Shortly after it was announced that Ford Motor Company had finalized a deal to acquire Detroit’s Michigan Central Station, a thief reached out to the automaker to return a big metal clock taken from the historic train station some two decades prior. Ever since, there’s been a flood of people trying to return antique items removed from the long-abandoned site, the Detroit Free Press reports, with Ford receiving two dozen calls from people offering either to return historic property, or to help with the train station’s revitalization, by donating money or by lending their architectural expertise.
“This is like no other process I’ve ever seen,” says Ford Land Chairman and CEO Dave Dubensky. “We’ve touched the community in such a way that it compels them to call us and offer things back and even offer money.” According to him, ever since Ford Land printed a phone number for members of the public to call if they had historic train station memorabilia to return, the company has been contacted about a plaster medallion of flowers, an original fountain, and multiple light fixtures.
Members of the public with something to return were told that “no questions” would be asked if they came forward to the company.
Ford is compiling a list of the Michigan Central Station items it’s been contacted about, and hashing out plans to verify each item’s authenticity.
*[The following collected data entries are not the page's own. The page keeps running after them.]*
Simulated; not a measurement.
{"formula": "U(BH4)4", "space_group": "Cmcm", "property": "effective masses", "method": {"name": "r²SCAN+rVV10 without spin–orbit coupling or phonons, as the bare bands' conductivity masses, averaged over each edge's carriers at 300 K", "program": "The DFT code and BoltzTraP2 26.3.1"}, "notes": ["The layers lie in the ab plane.", "A carrier's mass is the harmonic mean over directions.", "The distance to the next band is the least at one k-point, among the states within 0.1 eV of the edge.", "A density-of-states mass is that of one band with both spins which would hold as many carriers.", "Spin–orbit coupling splits a degenerate valence top, and can make the holes' density-of-states mass lighter.", "The moments are held in their order, which a real crystal may have lost at 300 K. Another order, even of nearly the same energy, can halve or double a heavy mass.", "Values are capped at 50 mₑ. A heavier mass is only rough, and the interpolation's noise can make it far too light.", "In reality an actinide's 5f bands are much changed by spin–orbit coupling and by correlation, which are left out, so the figures for any edge that is made of them are only a rough guide.", "Coordinates of k are in the reciprocal axes of the conventional cell.", "The remaining notes are on the crystal's structure and ground state.", "A real form can lie above another if it is made at high pressure or temperature. DFT can also misrank two forms, as r²SCAN puts rutile above anatase, and hcp Co above bcc.", "A partly filled 5f shell has several states in r²SCAN, and a calculation can end in one that is up to 0.1 eV per atom above the lowest, with another gap and another ranking of the magnetic orders.", "The ground state's moments on uranium are the spins alone, without the orbital moments that spin–orbit coupling brings. The real moments on uranium, and their order, may be quite different, or they may vanish.", "r²SCAN puts the filled 5f levels of uranium too high and the empty ones too low, so the real gap may be much wider than r²SCAN's.", "r²SCAN+rVV10 can choose the wrong magnetic order, or give one to a crystal that really has none."], "caution": "Some of these results are doubtful; see the notes after them.", "structure": {"cell": {"a": 7.883, "b": 7.794, "c": 11.596}, "sites": [["U", "4c", 0, 0.1954, 0.25], ["B", "8f", 0, 0.2648, 0.0392], ["B", "8g", 0.2135, 0.9046, 0.25], ["H", "8f", 0, 0.3014, 0.5606], ["H", "8f", 0, 0.3913, 0.104], ["H", "8g", 0.1375, 0.4531, 0.25], ["H", "8g", 0.2024, 0.7474, 0.25], ["H", "16h", 0.1266, 0.182, 0.0707], ["H", "16h", 0.1475, 0.0405, 0.662]], "relaxed_in": "r²SCAN+rVV10", "starting_structure": "a calculated one from the Materials Project"}, "values": {"electron_mass_mₑ": 5.4, "electron_masses_by_direction_mₑ": {"along b": 3.8, "along a": 4.2, "along c": 20}, "electron_mass_within_layers_mₑ": 4.0, "electron_density_of_states_mass_mₑ": 3.8, "effective_density_of_conduction_states_at_300_K_per_cm3": 1.8e+20, "conduction_bottom_at": "Γ", "distance_to_the_next_conduction_band_of_its_spin_eV": 0.0, "distance_to_the_conduction_bottom_of_the_other_spin_eV": 0.99, "hole_mass_mₑ": 29, "hole_masses_by_direction_mₑ": {"along b": 20, "along a": 25, "along c": "over 50"}, "hole_mass_within_layers_mₑ": 22, "hole_density_of_states_mass_mₑ": 16, "effective_density_of_valence_states_at_300_K_per_cm3": 1.6e+21, "valence_top_at": "zone-boundary point k = (0, 0, 0.5)", "distance_to_the_next_valence_band_of_its_spin_eV": 0.0, "distance_to_the_valence_top_of_the_other_spin_eV": 2.01}, "ground_state": {"method": "r²SCAN+rVV10", "program": "dft", "energy_above_hull_meV_per_atom": 7, "magnetic_order": "ferromagnetic", "kind_of_order_is_decided_in_this_method": false}, "notes_on_the_results": {"notes": ["The valence band comes within 0.02 eV of its top at Γ too.", "Holes, whose edge lies at the zone-boundary point k = (0, 0, 0.5): 20.3 mₑ along b, 25.0 along a and 70 along c, with a harmonic mean of 28.9. Within the layers the mass runs from 20.3 mₑ along b to 25.0 along a, with a harmonic mean of 22.4. Their band comes within 0.02 eV of that edge at Γ, where the gap counts as direct. Their density-of-states mass, that of one band with both spins which would hold as many carriers as all their valleys do, is 15.8 mₑ. Two bands of one spin meet at the edge. The other spin's edge lies about 2.01 eV lower.", "HSE06 puts a band edge in another valley, so the masses may differ from these.", "The gap of these bands, 1.00 eV, is well under HSE06's, 3.05, so their edges may be other states than the real ones, or have other shapes.", "The remaining notes are on the crystal's structure and ground state.", "The crystal lies 7 meV per atom above another structure of this formula, one from the Materials Project in space group P4_32_12.", "The magnetic order is undecided, since the lowest states are too close to rank with confidence."], "on_the_method": {"known_error": "We have no test on magnets or on bands as narrow as its electrons' and holes', whose masses depend strongly on the functional, and whose real carriers often hop as small polarons."}}, "run_times": {"this_property": ["r²SCAN+rVV10 single point with band energies, 6 runs (42 atoms, 100 k-points, spin-polarised): from 23 s (bands at 10 k-points) to 71 s (bands at 320 k-points) on 16 vCPUs (AMD EPYC), summing to 4.1 min.", "BoltzTraP2, band interpolation and Boltzmann transport (42 atoms, 10 bands, 211 irreducible k-points): 6 s on 4 vCPUs (AMD EPYC).", "Together these used 67 vCPU-minutes."]}}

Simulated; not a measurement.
{"formula": "C10H14Cu2I2N4Se2", "space_group": "P2_1/c", "property": "point defect", "of": {"defect": "Cu vacancy"}, "method": {"name": "HSE06 supercell at one k-point, with the atoms held where r²SCAN+rVV10 left them after a search in PBEsol, and corrected for its size", "program": "VASP 6.6.1, with our DFT code for the band gap and the permittivities, and pydefect 0.10.1 for the correction"}, "notes": ["Charges from +3 to −1 were calculated, in a supercell of 136 atoms whose images lie 11.1 Å apart. There, at one mean-value k-point, away from Γ, VASP relaxed eight defect structures with PBEsol, and then, with r²SCAN+rVV10, the best at each charge that the defect held. A relaxation stops, often at its first step in the second functional, once it is predicted to gain under 4 meV more in the first or 8 meV in the second, and that gain is counted. One that runs out of steps may have up to 50 meV left. The size correction (after Kumagai and Oba) uses a static permittivity of 4.5 to 5.1 by axis.", "The remaining notes are on the crystal's structure and ground state.", "r²SCAN binds monovalent Cu in halides too weakly against divalent Cu and the metal, by 0.3 to 0.5 eV for each Cu atom in our tests against measurement. So it makes the real CuCl, CuBr and CuI unstable, and halides with less Cu too stable.", "r²SCAN+rVV10 puts Cu's and Ag's filled d levels too high, so such a compound's gap is typically 0.6 to 1.1 eV too narrow, and can close."], "caution": "Some of these results are doubtful; see the notes after them.", "values": {"host_band_gap_eV": 3.55, "stable_charges": [0, -1], "further_charges_may_be_stable": true, "transition_levels": [{"charges": "0/-1", "above_valence_band_eV": null, "below_conduction_band_eV": null}]}, "structure": {"cell": {"a": 9.788, "b": 10.547, "c": 7.909, "beta": 102.94}, "sites": [["Cu", "4e", 0.0642, 0.1213, 0.0348], ["C", "4e", 0.0485, 0.5316, 0.9493], ["C", "4e", 0.2384, 0.1262, 0.4576], ["C", "4e", 0.295, 0.5443, 0.1259], ["C", "4e", 0.4098, 0.0313, 0.6495], ["C", "4e", 0.4634, 0.2432, 0.5334], ["N", "4e", 0.1905, 0.0152, 0.5072], ["N", "4e", 0.3733, 0.1358, 0.5443], ["H", "4e", 0.0135, 0.5117, 0.8108], ["H", "4e", 0.0518, 0.634, 0.9702], ["H", "4e", 0.2768, 0.634, 0.182], ["H", "4e", 0.4188, 0.171, 0.0765], ["H", "4e", 0.4331, 0.7234, 0.8864], ["H", "4e", 0.4719, 0.243, 0.8996], ["H", "4e", 0.5136, 0.0214, 0.7307], ["Se", "4e", 0.1381, 0.2454, 0.3057], ["I", "4e", 0.209, 0.591, 0.5619]], "relaxed_in": "r²SCAN+rVV10", "starting_structure": "a measured one from the Crystallography Open Database"}, "ground_state": {"method": "r²SCAN+rVV10", "program": "our DFT code", "energy_above_hull_meV_per_atom": 210, "magnetic_order": "none"}, "notes_on_the_results": {"notes": ["VASP then ran HSE06 on two of the defect's structures and on the perfect cell, with the atoms held. Those are the states that were stable in r²SCAN or might become so, and the hybrid hasn't tested any other charge. The valence-band top is the perfect cell's highest level, moved by r²SCAN's step from its k-point to the true top, and the gap of 3.5 eV is HSE06's by our DFT code. These values leave out spin–orbit coupling, which narrows the ground state's gap by 0.08 eV.", "As the Fermi level rises through the gap, the defect's charge goes from 0 to −1. (0/−1) isn't settled: at a charge of 0, no state was found that holds its hole, but with a calculated band mass of 4.5 free-electron masses that would be bound too tightly for a hydrogen-like model. It isn't known whether the defect can turn positive.", "Counting from the valence-band top, the study from r²SCAN+rVV10's energies, in the same gap, has (0/−1) not settled.", "At a charge of −1, its 2 nearest Se (at first 2.48 to 2.52 Å away) move about 0.1 Å outwards, its 2 nearest I (at first 2.63 Å away) move about 0.1 Å outwards, its 3 nearest H (at first 2.73 to 2.91 Å away) move about 0.05 Å inwards, and its nearest Cu (at first 2.85 Å away) moves by under 0.05 Å on average.", "In HSE06 some of the charge is in a band at a charge of 0, so that state is left out.", "These further numbers aren't settled. A state at a charge of 0 isn't counted, since some of the charge is in a band. If it is counted, then by HSE06's own states, at 0 and −1, (0/−1) lies 0.45 eV above the valence-band top. The energy of so spread a hole depends on the cell. At its one k-point, the perfect crystal's highest filled level lies 0.00 eV below the valence-band top, and the hole gains up to 0.08 eV by exchange with itself.", "HSE06 often makes so wide a gap too narrow, by a few tenths of an eV or, in the widest, by over 2 eV, so levels may lie further from one edge or both than is given, and one just inside the true gap may be missed."], "on_the_method": {"known_error": "This sort of defect wasn't checked systematically, but donors' levels deeper than 0.1 eV were 0.3 eV from measured ones on average, and anion vacancies' 0.5 eV."}}, "run_times": {"this_property": ["Our DFT code, r²SCAN single point, 2 runs (68 atoms): 11 s (12 k-points) and 23 s (48 k-points) on 16 vCPUs (AMD EPYC).", "Our DFT code, r²SCAN single point with band energies, 4 runs (68 atoms): from 15 s (12 k-points, bands at 17 k-points) to 41 s (12 k-points, bands at 63 k-points) on 16 vCPUs (AMD EPYC), summing to 98 s.", "Our DFT code, HSE06 single point with band energies (68 atoms, 12 k-points, bands at 2 k-points): 5.5 min on 32 vCPUs (AMD EPYC).", "Our DFT code, r²SCAN DFPT Γ-point phonons, permittivity and Born charges with their ground state (68 atoms, 24 k-points, further k-points of its own for the field's response): 7.0 min on 16 vCPUs (AMD EPYC).", "pydefect, finite-size charge corrections, 8 runs: 2 to 3 s each on 4 vCPUs (AMD EPYC), summing to 20 s.", "Its runs, timed or not, include those on the perfect crystal, and the semilocal search for the defect's structures."]}}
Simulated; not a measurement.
{"formula": "Ba4SrMo3O12", "space_group": "Immm", "property": "relaxed structure and formation energy", "method": {"name": "r²SCAN+U (U = 2.7 eV on Mo)", "program": "dft", "known_error": "On oxides and halides with a U in our tests, it missed measured formation enthalpies by 0.03 eV per atom and volumes by 1% on average. Its competing phases and elements may have used any of our builds. Put on one zero, their energies agreed within 0.13 meV per atom in nine of ten, but about one magnetic run in fifty ended in another state."}, "notes": ["A learned potential took the relaxation's first steps, and DFT finished it. No distortion of lower symmetry was looked for, except any that an order of spins or orbitals brings, so the crystal may be unstable against one.", "The hull is built from a list of measured and predicted phases of these elements, in the same method. Most of those were relaxed by a learned potential and then loosely by DFT, which in a few left the potential's cell as it was.", "The energies of the metals with a U, and of O₂, F₂ and Cl₂, each have a shift that is fitted to measured formation enthalpies.", "A label such as Mo1 counts that element's sites, in the structure's order.", "The formation energy is relative to bcc Ba, fcc Sr (ferromagnetic in r²SCAN, unlike the real metal; the moments lower that metal by about 8 meV per Sr atom), Mo's fitted energy and O₂'s fitted energy.", "Our list of phases has no other structure of this formula, so none was compared.", "The gap in r²SCAN+U may be too narrow, but a U on Mo or W can also open a gap in a crystal that is really a metal.", "r²SCAN+U can choose the wrong magnetic order, or give one to a crystal that really has none.", "With a U, an order of the d orbitals can distort a crystal far more than it really does."], "caution": "Some of these results are doubtful; see the notes after them.", "structure": {"cell": {"a": 8.321, "b": 8.398, "c": 8.429}, "sites": [["Ba", "8k", 0.25, 0.25, 0.25], ["Sr", "2a", 0, 0, 0], ["Mo", "2b", 0, 0.5, 0.5], ["Mo", "2c", 0.5, 0.5, 0], ["Mo", "2d", 0.5, 0, 0.5], ["O", "4e", 0.2781, 0, 0], ["O", "4f", 0.248, 0.5, 0], ["O", "4g", 0, 0.2792, 0], ["O", "4h", 0, 0.2568, 0.5], ["O", "4i", 0, 0, 0.271], ["O", "4j", 0.5, 0, 0.2515]], "relaxed_in": "r²SCAN+U (U = 2.7 eV on Mo)", "before_relaxation": {"source": "a calculated one from the Alexandria database", "space_group": "Im-3m", "cell": {"a": 8.5}, "sites": [["Ba", "8c", 0.25, 0.25, 0.25], ["Sr", "2a", 0, 0, 0], ["Mo", "6b", 0, 0.5, 0.5], ["O", "12d", 0.25, 0, 0.5], ["O", "12e", 0.2756, 0, 0]]}}, "values": {"formation_energy_eV_per_atom": -2.691, "energy_above_hull_meV_per_atom": 53, "band_gap_eV": 0.71, "density_g_per_cm3": 6.3, "volume_Å3_per_atom": 14.73, "magnetic_order": "antiferromagnetic", "kind_of_order_is_decided_in_this_method": true, "net_moment_μB_per_formula_unit": 0.0, "dimensions_of_bonding": 3, "is_polar": false, "nearest_neighbours_Å": {"Mo–O": 1.85, "Sr–O": 2.28, "Ba–O": 2.96}, "neighbours": {"Ba": "12 O (6 at 2.96, 4 at 2.97 and 2 at 2.98 Å) [BaO₁₂ cuboctahedron]", "Sr": "6 O (2 at 2.28, 2 at 2.31 and 2 at 2.34 Å) [SrO₆ octahedron]", "Mo1 and Mo3": "6 O at 1.85 to 2.12 Å [MoO₆ octahedron, uneven bonds]", "Mo2": "6 O (2 at 1.93, 2 at 2.10 and 2 at 2.16 Å) [MoO₆ octahedron, uneven bonds]", "O1, O3 and O5": "1 Mo at 1.85 to 1.93 Å, 1 Sr at 2.28 to 2.34 Å and 4 Ba at 2.96 to 2.98 Å", "O2, O4 and O6": "2 Mo at 2.04 to 2.16 Å (180° apart) and 4 Ba at 2.96 to 2.97 Å"}, "shortest_distances_of_other_pairs_Å": {"Ba–Sr": 3.63, "Ba–Mo": 3.63}, "lowest_mixture_of_other_formulas": [{"formula": "Ba2SrMoO6", "space_group": "P2_1/c", "share_of_atoms": 0.5, "formation_energy_eV_per_atom": -2.845, "structure_is_from": "Alexandria"}, {"formula": "BaMoO3", "space_group": "P4/mmm", "share_of_atoms": 0.5, "formation_energy_eV_per_atom": -2.641, "structure_is_by_analogy": true}], "energy_above_that_mixture_meV_per_atom": 53}, "notes_on_the_results": {"notes": ["The crystal's structure is within 0.1 Å of space group I4/mmm.", "The crystal's relaxation began in space group Im-3m with 20 atoms in the primitive cell, and didn't keep that symmetry.", "Through its 12 O, Ba shares faces with 6 Ba, 2 Sr and 6 Mo, and corners with 12 Ba. Through its 6 O, Sr shares faces with 8 Ba, and corners with 6 Mo. Through its 6 O, each Mo shares faces with 8 Ba, and corners with 2 Sr and 4 Mo (Mo–O–Mo 180°).", "Occupations of the d shells' natural orbitals, out of 1 for each spin, with U = 2.7 eV on Mo: Mo2, majority 0.96, 0.95, 0.38, 0.34, 0.30 and minority 0.35, 0.28, 0.24, 0.22, 0.16; Mo1, majority 0.97, 0.41, 0.37, 0.35, 0.34 and minority 0.39, 0.34, 0.33, 0.30, 0.27; Mo3, majority 0.96, 0.41, 0.39, 0.38, 0.34 and minority 0.39, 0.34, 0.32, 0.30, 0.22.", "The electrons with a U may settle in several states, and this is the lowest that a search found in this cell. The orbitals with a U have less symmetry than the starting structure, and the atoms were free to follow.", "Whether the band gap is direct is left open, since the calculated cell, of 40 atoms, is nearly 8 copies of a smaller one, whose bands it folds together."]}, "run_times": {"relaxation_and_ground_state": ["The learned potential PET-MAD, first guess at the structure, which DFT may not use (20 atoms): 16 s on 4 vCPUs (AMD EPYC).", "r²SCAN+U single point, 3 runs (20 atoms, 32 k-points, spin-polarised): 41 s to 8.7 min each on 4 vCPUs (Intel Xeon), summing to 11 min.", "r²SCAN+U search for the lowest filling of the orbitals, 3 runs (spin-polarised, light settings): from 65 s (40 atoms, 4 k-points) to 14 min (20 atoms, 2×2×2 k-mesh) on 4 vCPUs (Intel Xeon), summing to 26 min.", "r²SCAN+U relaxation, 9 runs: from 13 s (20 atoms, 5×5×5 k-mesh, spin-polarised, 5 steps) to 55 s (40 atoms, 36 k-points, spin-polarised, 8 steps) on 16 vCPUs, summing to 3.9 min.", "r²SCAN+U single point, 12 runs (20 atoms): from 23 s (45 k-points, light settings) to 56 s (32 k-points, spin-polarised) on 4 vCPUs (Intel Xeon), summing to 7.4 min.", "r²SCAN+U single point, 13 runs (spin-polarised): from 10 s to 21 s (both of those: 40 atoms, 3×3×3 k-mesh, light settings) on 16 vCPUs, summing to 3.0 min.", "r²SCAN+U single point with band energies, 2 runs (40 atoms, 96 k-points, spin-polarised): 65 s (bands at 19 k-points) and 73 s (bands at 73 k-points) on 16 vCPUs.", "Together these used 5.4 vCPU-hours."]}}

At the same time, the company has made a “wish list” of things it would especially like to see returned: light fixtures, ticket window grills, elevator transom panels, the clock from above the ticket window, and other historic details.
Beside all that, Ford finds itself with a rather enviable problem on its hands: how to accept donations from citizens who desperately want to see the Detroit train station rehabilitated and bustling again. According to Dubensky, one person called Ford Land saying he had no historic artifacts to return, but “the project is so cool and neat” that he wanted to help with a monetary donation.
The multi-billion-dollar automaker didn’t foresee being offered that sort of support.
“We don’t know how to accept those donations yet,” Dubensky says. “I’ve got to figure that out.”